Four large oil  companies are committing $1 billion to set up a rapid response system to deal with oil spills in the Gulf of Mexico’s deep waters. The effort is aimed partly at deflecting efforts by some state and federal officials to stop or severely restrict drilling in the gulf in the wake of the BP spill.

The plan is expected to be announced on Thursday and involves Exxon Mobil, Chevron, ConocoPhillips  and Royal Dutch Shell. But it will be open to any company with offshore drilling and production in the gulf — including BP, whose runaway Macondo well has shown how unprepared the industry was for a major drilling accident.

According to a document describing the plan, the initial funding will be used to build containment equipment, including underwater systems and pipelines, that will be able to deal with a variety of deepwater problems. The companies expect the system will be able to operate in waters as deep as 10,000 feet and capture 100,000 barrels of oil a day.

The April 20 explosion of the Deepwater Horizon and subsequent oil spill has been a wakeup call for the industry. While it has invested billions of dollars to develop oil and gas resources offshore, in ever-deeper waters, its spill-response technology has not advanced much in recent decades.

Oil companies hope the initiative will help persuade government regulators and the administration to allow them to resume offshore drilling in the Gulf of Mexico as soon as possible. The Obama administration imposed a six-month ban on deepwater drilling days after the Deepwater Horizon accident.

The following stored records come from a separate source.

DFT results

We ran DFT-PBEsol on L10 CoNi and found that its ρ is 9.413 g/cm^3, its avg. NN distance r_NN is 2.422 Å, its length of lattice vector a is 2.422 Å, its unit-cell parameter c is 3.536 Å and its mean bond length between the Co site and its 12 nearest neighbours is 2.449 Å.
We ran DFT-PBE on indium gallium aluminum arsenide (InGa₂AlAs₄) in No. 8 and found that its ρ is 4.809 g/cm^3, its avg. NN distance r_NN is 2.503 Å, its length of lattice vector a is 13.72 Å, its b-axis length is 4.136 Å, its unit-cell parameter c is 7.178 Å and its ∠(a, c) of the conventional cell is 99.97 deg.
We ran DFT-PBE on Zn2NiO3 in P-3m1 and found that its ρ is 6.655 g/cm^3, its avg. NN distance r_NN is 2.140 Å, its length of lattice vector a is 3.039 Å, its unit-cell parameter c is 7.406 Å and its mean bond length between the Zn site and its 6 nearest neighbours is 2.156 Å.
In experiments on NaBiSe2 (NaCl type, disordered cations, Fm-3m), the density is 6.4 g/cm³ (powder, pycnometer). When NaBiSe2 in R-3m is calculated with DFT-PBEsol, the ρ is 6.129 g/cm^3, the avg. NN distance r_NN is 2.958 Å, the length of lattice vector a is 4.168 Å, the unit-cell parameter c is 21.06 Å and the mean bond length between the Na site and its 6 nearest neighbours is 3.021 Å.
When ThGa intermetallic in No. 63 is calculated with DFT-r2SCAN, the ρ is 9.736 g/cm^3, the avg. NN distance r_NN is 2.875 Å, the length of lattice vector a is 4.433 Å, the b-axis length is 11.30 Å, the unit-cell parameter c is 4.110 Å and the mean bond length between the Ga site and its 2 nearest neighbours is 2.622 Å.
We ran DFT-r2SCAN on AgAsHgO₃ in No. 9 and found that its ρ is 7.906 g/cm^3, its avg. NN distance r_NN is 1.922 Å, its length of lattice vector a is 5.537 Å, its b-axis length is 10.40 Å, its unit-cell parameter c is 6.585 Å and its ∠(a, c) of the conventional cell is 107.1 deg.
When AgF2 (Pbca) is measured, the density is 5.942 g/cm³ (293 K). We ran PBE+D3(BJ) on AgF2 in Fm-3m and found that its ρ is 6.114 g/cm^3, its avg. NN distance r_NN is 2.343 Å, its length of lattice vector a is 5.411 Å and its minimum nearest-neighbour distance for Ag is 2.343 Å.
Experiment gives SrO (rock-salt, Fm-3m) a density of 5.1 g/cm³. We ran r2SCAN+rVV10 on strontium monoxide in No. 129 and found that its ρ is 5.290 g/cm^3, its avg. NN distance r_NN is 2.452 Å, its length of lattice vector a is 4.409 Å, its unit-cell parameter c is 3.347 Å and its mean bond length between the Sr site and its 4 nearest neighbours is 2.452 Å.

Calculated properties

[HSE06] rhombohedral TaZrCrMo3 [R3m, rhombohedral], in the HfZrCrMo3 lattice: lowest optical phonon at the zone centre (negative if imaginary) = 128.0 cm⁻¹
[optB88-vdW] rhombohedral CdZn4Se2Te3 [R3m, rhombohedral]: hole mass (harmonic mean over directions) = 0.161 m_e
[HSE12+SOC] monoclinic BaSrLu2Se6 [Cm, monoclinic]: calculated band gap = 3.07 eV
[vdW-DF-cx] monoclinic Cu2ZnSiS2Te2 [C2, monoclinic]: formation energy = -0.28 eV/atom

Calculated properties

gaseous SnH2(NHMe2), name: (dimethylamine)dihydridotin by ωB97M-V//ωB97X-D3(BJ) → proportion of Sn 5p character in the extra electron's orbital at the fragmented anion geometry 100 %, spatial extent (rms radius) of the excess-electron orbital in the fragmented anion 2.1 Å
gaseous SnH2(NH3), name: amminedihydridotin by ωB97M-V//ωB97X-D3(BJ) → proportion of Sn 5p character in the extra electron's orbital at the fragmented anion geometry 99 %, spatial extent (rms radius) of the excess-electron orbital in the fragmented anion 2.2 Å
Calculations on AlGa4P4As [I-4m2, #119] with HSE yield a computed widest gap near the Fermi level of 2.103 eV and a computed gap between filled and empty levels of 2.103 eV.
Calculations on N substituting for O (next to 1 Hf and 2 Sn) in Hf2SnGeO8 [Pmmm] (1 in 24) with mTASK yield a net spin moment of the cell of 1 μB and a largest spin moment on one atom of 0.663 μB.
Calculations on a neutral antimony vacancy defect (site 1 of 3) in Au5Sb3 [Pmm2, #25] (32 atoms/cell) with GGA-PBEsol yield a density of states within about 0.4 eV of the Fermi level of 0.404 states/eV per atom.
Calculations on TiNb2Ga2 [P4/mbm] with HSEsol yield a density of states within about 0.4 eV of the Fermi level of 0.551 states/eV per atom.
{"compound": "ordered Ba0.25Ca0.75", "space_group": "Fm-3m", "system": "constrained to the BaSr3 lattice", "method": "PBEsol", "bulk modulus [GPa]": 8}
{"compound": "Nb2HfN3", "space_group": "P4/mmm", "method": "PET-OMAD-S (machine-learned potential)", "formation energy [eV/atom]": -1.44}
{"compound": "Hg3K2Ge2S8", "space_group": "C2", "system": "under uniaxial strain of +3% in the [100] direction", "method": "LAK", "calculated smallest direct gap [eV]": 2.592}
{"compound": "GaSnGe2", "space_group": "Pmm2", "method": "PBEsol", "volume [Å³/atom]": 20.4}
{"compound": "Al3Ta3C5", "space_group": "P6_3/mmc", "system": "pressure: 20 GPa", "method": "MACE-MPA-0 (machine-learned potential)", "volume [Å³/atom]": 10.5}
{"compound": "ordered GaP0.5Sb0.5", "space_group": "P3m1", "method": "PBE", "volume [Å³/atom]": 25.3}
{"compound": "PdIrGe", "space_group": "P4/nmm", "method": "PBE", "lattice constant a [Å]": 3.901, "lattice constant c [Å]": 6.334, "density [g/cm³]": 12.79, "mean distance to the nearest neighbour [Å]": 2.445}
{"compound": "hcp Ag", "space_group": "P6_3/mmc", "method": "r2SCAN", "density of states within about 0.2 eV of the Fermi level [states/eV per atom]": 0.259, "mean Fermi velocity [10⁵ m/s]": 14.40}
{"compound": "ordered In0.5Sc0.5N", "space_group": "C2/m", "method": "PET-MAD-S 1.6+D3(BJ) (machine-learned potential)", "shear modulus (Hill average) [GPa]": 123.3, "Young's modulus (Hill average) [GPa]": 306.7}
{"compound": "Nb3Zr2C2N3", "space_group": "R3m", "system": "pressure: 6 GPa", "method": "PBEsol", "calculated band gap [eV]": 0.00}
{"compound": "Al4Ni3Pt", "space_group": "P4/mmm", "system": "(001) plane strained biaxially by +2.4%, remaining dimensions unchanged", "method": "r2SCAN", "remark": "doubtful: it includes the strain energy of another functional's geometry", "energy relative to the unstrained cell [meV/atom]": 34.00}
{"compound": "Pb2SeTe", "space_group": "Pm", "system": "+3% biaxial strain in the (010) plane", "method": "PET-MAD-S 1.6 (machine-learned potential)", "volume [Å³/atom]": 33.8}
{"compound": "GeSi3O8", "space_group": "C2", "system": "+1% biaxial strain in the (001) plane, other dimensions held", "method": "GLLB-SC", "mean electron effective mass [m_e]": 0.73}
{"compound": "NiTiSi4", "space_group": "Amm2", "system": "pressure: 8 GPa", "method": "r2SCAN", "calculated band gap [eV]": 0.00}
{"compound": "TaHfCSi", "space_group": "R3m", "method": "PBEsol", "density [g/cm³]": 11.48, "mean distance to the nearest neighbour [Å]": 2.331, "lattice constant a [Å]": 3.161, "lattice constant c [Å]": 20.03, "mean distance from the Ta site to its 3 nearest neighbours [Å]": 2.181}
{"compound": "MoTaN2", "space_group": "P-6", "system": "under uniaxial strain of +1% in the [11-20] direction", "method": "PET-OMat-S (machine-learned potential)", "volume [Å³/atom]": 11.2}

Calculated properties

crystal & symmetry & system & functional & result \\
\hline
Cd4S2SeTe & R3m, No. 160 & uniaxially strained by -0.75% along [1-100] & PBEsol & minimum optical phonon frequency ω_min at the Γ point (imaginary modes negative) 23.66 1/cm \\
LiTaPtHg & F-43m & - & PBEsol & minimum optical phonon frequency ω_min at the Γ point (imaginary modes negative) 125.3 1/cm; average high-frequency dielectric constant 22.28; direction-averaged n(0) 4.721; double refraction (n_e − n_o) 0.000 \\
Ti2FeIr2PtAl2 & P-4m2 & - & r²SCAN & minimum optical phonon frequency ω_min at the Γ point (imaginary modes negative) 97.38 1/cm \\
Sc2InAlN4 & C2/m & - & PBEsol & minimum optical phonon frequency ω_min at the Γ point (imaginary modes negative) 149.1 1/cm; average high-frequency dielectric constant 8.445; direction-averaged n(0) 2.906 \\
TeO3 & Pnnm, No. 58 & - & HSE06+D3(BJ) & minimum optical phonon frequency ω_min at the Γ point (imaginary modes negative) 80.65 1/cm \\
Ga4NAs2Sb & I-42m, No. 121 & external pressure of 1.5 GPa & MACE-MPA-0 (machine-learned potential) & minimum optical phonon frequency ω_min at the Γ point (imaginary modes negative) 73.39 1/cm \\
CoB & Pnma, No. 62 & applied [001]–[010] shear of +1.5% & HSE06 & minimum optical phonon frequency ω_min at the Γ point (imaginary modes negative) 193.5 1/cm \\
Ga4NP2As & Cm, No. 8 & +2.4% (001) biaxial strain & BEEF-vdW & minimum optical phonon frequency ω_min at the Γ point (imaginary modes negative) 63.54 1/cm \\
SrAg2S2 in P-3m1 by LDA → harmonic mean of the directional hole effective masses 0.283 m_0
MgHfFe4 in F-43m, #216, substitutional titanium on the hafnium site, 1 in 4 by optPBE-vdW (remark: doubtful) → electronic density of states near the Fermi level (within about 0.4 eV) 0.903 states/eV per atom, near-EF spin polarization -2.49 %, total spin moment per cell 23.53 μ_B, maximum spin magnetic moment on a single atom 1.676 μ_B
zinc telluride (ZnTe) in P6_422, #181, substitutional gallium on the zinc site, 1 in 12 by LDA (remark: doubtful) → total spin moment per cell 0.024 μ_B, maximum spin magnetic moment on a single atom 0.005 μ_B
Zr4Ni7PdSb4 in Cmc21, far pair by HSE06 (remark: doubtful: it includes the strain energy of another functional's geometry) → energy of the pair relative to the two isolated defects -0.045 eV
zirconium(IV) sulfide (ZrS2) in Fd-3m, #227, (001) surface plane, 5.1 Å film by r²SCAN+SOC → electron affinity 4.58 eV
TaFe2Pt in I-4m2, #119, (100) surface plane, 7.4 Å film by optB88-vdW → workfunction 4.33 eV
In2Ga3AsSb4 in Cm, #8, neutral antimony-on-gallium antisite defect (site 2 of 3), 30-atom cell, from the pure elements by MACE-MPA-0+D3(BJ) (machine-learned potential) → E_f 1.17 eV
Ca2RhF8 in C2/m, #12, (001) surface plane, 12.7 Å film by vdW-DF2 (remark: doubtful: it includes the strain energy of another functional's geometry) → E_surf 0.61 J/m^2
W2Co3CuNi2 in C2, #5 by LAK → electronic density of states near the Fermi level (within about 0.4 eV) 0.594 states/eV per atom
CaZrIr2 in P4/mmm, (110) surface, 6.8 Å film by r²SCAN+SOC → E_surf 1.68 J/m^2
InTe in C2/m, neutral In vacancy (site 1 of 3), 36-atom cell, In-rich by HSE06+D3(BJ) (remark: doubtful: it includes the strain energy of another functional's geometry) → E_f 2.92 eV
ScNiZn4 in Pmma, #51, substitutional tantalum on the scandium site, 1 in 4 by HSE06 → substitutional energy 1.80 eV
Si3C in P-3m1, #164, neutral carbon vacancy, 32-atom cell by r²SCAN → electronic density of states near the Fermi level (within about 0.4 eV) 0.150 states/eV per atom
MgTaPt2 in P4/mmm, #123, (110) surface plane, 10.1 Å film by r²SCAN → average nearest-neighbor distance ⟨dNN⟩ 2.747 angstrom, film thickness t from the outermost nuclear positions 8.910 angstrom, separation of the closest pair of atoms 2.696 angstrom
GaAl4P2As3 in I-4m2, #119 by r²SCAN+rVV10 → harmonic mean of the directional hole effective masses 0.276 m_0
Ti3W in Cmcm, (001) surface, 8.8 Å film by HSE12s → electronic density of states near the Fermi level (within about 0.2 eV) 0.789 states/eV per atom
Sc2CF2 in R-3m, #166 by vdW-DF2 (remark: doubtful: it includes the strain energy of another functional's geometry) → formation energy -2.76 eV/atom
TaCu3 in P4/mmm, #123, neutral copper vacancy (13-fold site), 32-atom cell by PBEsol → electronic density of states near the Fermi level (within about 0.4 eV) 0.607 states/eV per atom
RbLiTe in P4/nmm, #129 by r²SCAN → B0 19 GPa
GdCuO3 in Pnma, #62 by MACE-MPA-0 (machine-learned potential) (remark: without LO-TO splitting) → top zone-centre optical mode 579 1/cm
B1 scandium monosulfide, substitutional fluorine on the sulfur site, 1 in 16 by TM (remark: doubtful: it includes the strain energy of another functional's geometry) → substitutional energy -0.39 eV
Nb8CN3 in P-3m1, P substituting for N (site 2 of 2), 1 in 12 by MACE-MPA-0 (machine-learned potential) → substitutional energy 2.26 eV
K3Cl2I in P-3m1, (11-20) surface, 9.2 Å film by r²SCAN → E_surf 0.24 J/m^2
GeBi4Se7 in P-3m1 by mTASK → calculated largest spacing between adjacent energy levels near the Fermi level 1.272 eV, calculated ε(lowest unoccupied) − ε(highest occupied) 1.272 eV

“Chevron knows that it can only operate with the public’s confidence that the energy we need will be produced safely and reliably,” said John Watson, chairman and chief executive officer of Chevron, in a statement. “We are committed to advancing safe operations through enhanced prevention, better well containment and intervention and improved spill response. This new system significantly enhances the industry’s ability to effectively respond to any unforeseen incidents.”

It has taken BP nearly three months to finally cap its gushing oil well in the gulf, after repeated failures to plug the well. While it was drilling a relief well to permanently seal its damaged well, BP has relied on inflatable booms, chemical dispersants, and controlled burning to address the spill. The new initiative comes after four weeks of intensive effort by the major oil companies. It is the first product of a larger discussion within the industry on how to operate safely in the Gulf of Mexico.

The response system will include specially designed sub-sea containment equipment that will be ready for rapid deployment in the event of a spill, as well as a team of permanent specialists.

As part of the plan, a new not-for profit entity, called the Marine Well Containment Company, will be created and will be in charge of operating and maintaining this emergency capability.

The new entity will also have a research and development arm charged with devising ways of tackling an underwater spill.

Frank Verrastro, an energy expert at the Center for Strategic and International Studies, said such an initiative was badly needed.

“The spill exposed the fact that the industry’s capability on capture and clean-up was 1980s vintage, in part because there was so much reliance on blowout preventers,” he said. “Companies have used their technology to get into the deepwater but they didn’t have an adequate plan to intervene at these depths or to contain a large-scale spill.”